__Excerpt to read__:
───

My guess is that when the script exits it closes all child processes started with it including the one that started autofs. Does that make any sense? It's just a hunch. I've seen that the wiki uses 'exec' before these commands which is where I got this hunch. But the problem is that I need the script to also make the symlinks while exec will make the script exit immediately. I tried using '&' after the autofs command which didn't work either.
Any ideas on how this can be achieved?
#!/bin/sh
function link {
for d in elib temp home ; do ln -s /media/shares/"$d" ~/"$d" ; done
}
function delink {
for d in elib temp home ; do unlink ~/"$d" ; done
}
case "$2" in
"up")
sudo /etc/rc.d/autofs start &
link
;;
"down")
if [ ! $(nm-tool | grep State | cut -f 2 -d ' ') == "connected" ]; then
delink
sudo /etc/rc.d/autofs stop
fi
;;
esac
Also, another thing, the script above is in a folder in my $HOME and symlinked in /usr/local/bin. The actual script being called by nm_dispatcher is the following:
#!/bin/sh
sudo -u username /usr/local/bin/nm_autofs $*
exit 0
The funny thing is that unless I put the full path to the script, i.e. /usr/local/bin/nm_autofs, the script doesn't run. By doesn't run I mean nm_dispatcher can't call nm_autofs from /usr/local/bin; while if I directly call the script from a terminal, it works as expected.
Is there an explanation that I'm missing? Even though /usr/local/bin is in root's $PATH, why can't I just call nm_autofs directly above?
Looking forward to suggestions and advice. Thanks in advice!

───

In one to three sentences, explain why using "exec" poses a problem for the writer of the excerpt about the autofs script.

__Dataset content__:
───

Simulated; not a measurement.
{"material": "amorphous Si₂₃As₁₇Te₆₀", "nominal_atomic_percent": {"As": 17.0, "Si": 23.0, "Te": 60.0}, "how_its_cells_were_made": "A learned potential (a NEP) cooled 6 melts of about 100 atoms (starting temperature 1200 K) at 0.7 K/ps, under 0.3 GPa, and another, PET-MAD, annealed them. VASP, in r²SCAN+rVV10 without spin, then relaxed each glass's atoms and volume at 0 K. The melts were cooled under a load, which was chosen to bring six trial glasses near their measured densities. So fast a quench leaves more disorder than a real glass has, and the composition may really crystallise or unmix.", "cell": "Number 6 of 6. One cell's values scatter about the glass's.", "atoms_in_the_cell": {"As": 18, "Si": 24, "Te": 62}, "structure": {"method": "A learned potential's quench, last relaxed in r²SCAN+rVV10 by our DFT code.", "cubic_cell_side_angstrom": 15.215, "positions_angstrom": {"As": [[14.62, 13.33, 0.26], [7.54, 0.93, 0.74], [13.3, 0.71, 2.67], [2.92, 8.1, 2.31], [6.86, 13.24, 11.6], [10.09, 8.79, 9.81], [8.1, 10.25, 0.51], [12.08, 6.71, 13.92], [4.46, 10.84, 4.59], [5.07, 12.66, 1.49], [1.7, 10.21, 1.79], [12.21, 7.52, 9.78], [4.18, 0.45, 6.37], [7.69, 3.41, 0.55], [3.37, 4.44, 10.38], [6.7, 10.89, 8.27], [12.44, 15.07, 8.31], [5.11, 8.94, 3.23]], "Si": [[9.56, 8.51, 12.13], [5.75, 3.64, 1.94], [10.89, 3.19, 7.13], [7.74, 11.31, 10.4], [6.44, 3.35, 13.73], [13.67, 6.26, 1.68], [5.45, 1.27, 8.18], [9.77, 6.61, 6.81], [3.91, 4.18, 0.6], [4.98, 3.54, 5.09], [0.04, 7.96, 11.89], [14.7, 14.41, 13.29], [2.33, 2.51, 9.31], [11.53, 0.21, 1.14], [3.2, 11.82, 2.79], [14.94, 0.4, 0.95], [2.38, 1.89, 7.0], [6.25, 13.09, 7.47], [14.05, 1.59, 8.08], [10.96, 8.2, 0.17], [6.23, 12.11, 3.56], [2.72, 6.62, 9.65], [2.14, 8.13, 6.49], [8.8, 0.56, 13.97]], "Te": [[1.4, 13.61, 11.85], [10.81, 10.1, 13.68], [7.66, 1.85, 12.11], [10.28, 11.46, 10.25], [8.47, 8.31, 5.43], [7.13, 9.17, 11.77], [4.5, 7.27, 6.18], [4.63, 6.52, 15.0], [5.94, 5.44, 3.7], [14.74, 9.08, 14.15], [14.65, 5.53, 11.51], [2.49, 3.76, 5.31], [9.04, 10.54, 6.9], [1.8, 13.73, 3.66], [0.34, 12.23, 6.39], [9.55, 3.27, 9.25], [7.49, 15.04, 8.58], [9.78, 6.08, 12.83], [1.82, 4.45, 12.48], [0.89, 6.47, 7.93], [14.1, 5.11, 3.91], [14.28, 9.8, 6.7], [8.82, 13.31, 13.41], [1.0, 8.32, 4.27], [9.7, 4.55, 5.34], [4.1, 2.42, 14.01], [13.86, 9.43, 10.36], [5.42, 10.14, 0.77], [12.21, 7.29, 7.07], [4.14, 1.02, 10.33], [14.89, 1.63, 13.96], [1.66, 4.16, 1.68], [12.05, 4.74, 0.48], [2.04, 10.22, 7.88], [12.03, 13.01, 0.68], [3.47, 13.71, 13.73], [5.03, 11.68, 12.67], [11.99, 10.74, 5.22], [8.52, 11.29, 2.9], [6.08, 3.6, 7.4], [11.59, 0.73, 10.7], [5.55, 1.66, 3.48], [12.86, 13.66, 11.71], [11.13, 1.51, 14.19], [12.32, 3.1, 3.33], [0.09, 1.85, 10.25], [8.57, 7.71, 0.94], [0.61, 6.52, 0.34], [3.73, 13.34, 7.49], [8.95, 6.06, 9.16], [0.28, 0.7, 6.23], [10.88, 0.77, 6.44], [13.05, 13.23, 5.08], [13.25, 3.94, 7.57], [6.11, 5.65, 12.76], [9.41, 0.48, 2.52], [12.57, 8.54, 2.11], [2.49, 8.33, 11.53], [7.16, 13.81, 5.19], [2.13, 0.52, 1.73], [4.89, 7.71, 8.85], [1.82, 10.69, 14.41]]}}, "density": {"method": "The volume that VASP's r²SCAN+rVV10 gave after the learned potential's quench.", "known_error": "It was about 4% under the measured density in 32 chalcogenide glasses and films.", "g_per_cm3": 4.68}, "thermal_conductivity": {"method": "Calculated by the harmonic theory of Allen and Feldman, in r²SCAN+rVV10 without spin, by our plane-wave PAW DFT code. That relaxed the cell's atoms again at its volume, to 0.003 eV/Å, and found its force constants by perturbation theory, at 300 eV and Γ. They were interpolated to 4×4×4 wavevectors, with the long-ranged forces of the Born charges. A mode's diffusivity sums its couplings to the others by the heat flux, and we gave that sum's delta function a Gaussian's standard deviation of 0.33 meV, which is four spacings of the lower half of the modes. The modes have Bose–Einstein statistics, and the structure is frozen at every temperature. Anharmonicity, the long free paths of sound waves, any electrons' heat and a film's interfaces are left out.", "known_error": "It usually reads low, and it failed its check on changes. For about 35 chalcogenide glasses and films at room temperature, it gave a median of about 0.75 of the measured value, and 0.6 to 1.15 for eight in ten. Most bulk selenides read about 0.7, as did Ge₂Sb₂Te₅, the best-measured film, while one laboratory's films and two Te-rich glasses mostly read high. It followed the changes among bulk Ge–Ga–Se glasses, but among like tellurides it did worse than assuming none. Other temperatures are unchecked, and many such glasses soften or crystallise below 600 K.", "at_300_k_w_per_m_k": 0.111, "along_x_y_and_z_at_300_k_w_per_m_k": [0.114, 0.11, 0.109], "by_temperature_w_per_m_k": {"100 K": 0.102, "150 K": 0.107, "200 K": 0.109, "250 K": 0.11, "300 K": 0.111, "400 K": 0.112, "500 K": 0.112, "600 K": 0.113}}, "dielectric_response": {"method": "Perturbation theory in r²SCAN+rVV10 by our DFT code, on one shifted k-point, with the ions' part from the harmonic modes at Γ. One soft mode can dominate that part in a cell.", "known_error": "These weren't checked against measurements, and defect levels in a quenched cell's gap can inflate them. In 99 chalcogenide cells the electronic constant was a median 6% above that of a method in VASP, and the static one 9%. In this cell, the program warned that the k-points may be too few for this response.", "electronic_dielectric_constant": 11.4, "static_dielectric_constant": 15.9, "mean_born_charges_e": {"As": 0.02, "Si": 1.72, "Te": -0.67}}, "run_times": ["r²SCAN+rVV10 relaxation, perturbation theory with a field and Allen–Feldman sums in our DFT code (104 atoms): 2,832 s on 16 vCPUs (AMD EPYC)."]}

───

__Your response__:
The writer needs the script to make the symlinks as well, but "exec" will make the script exit immediately.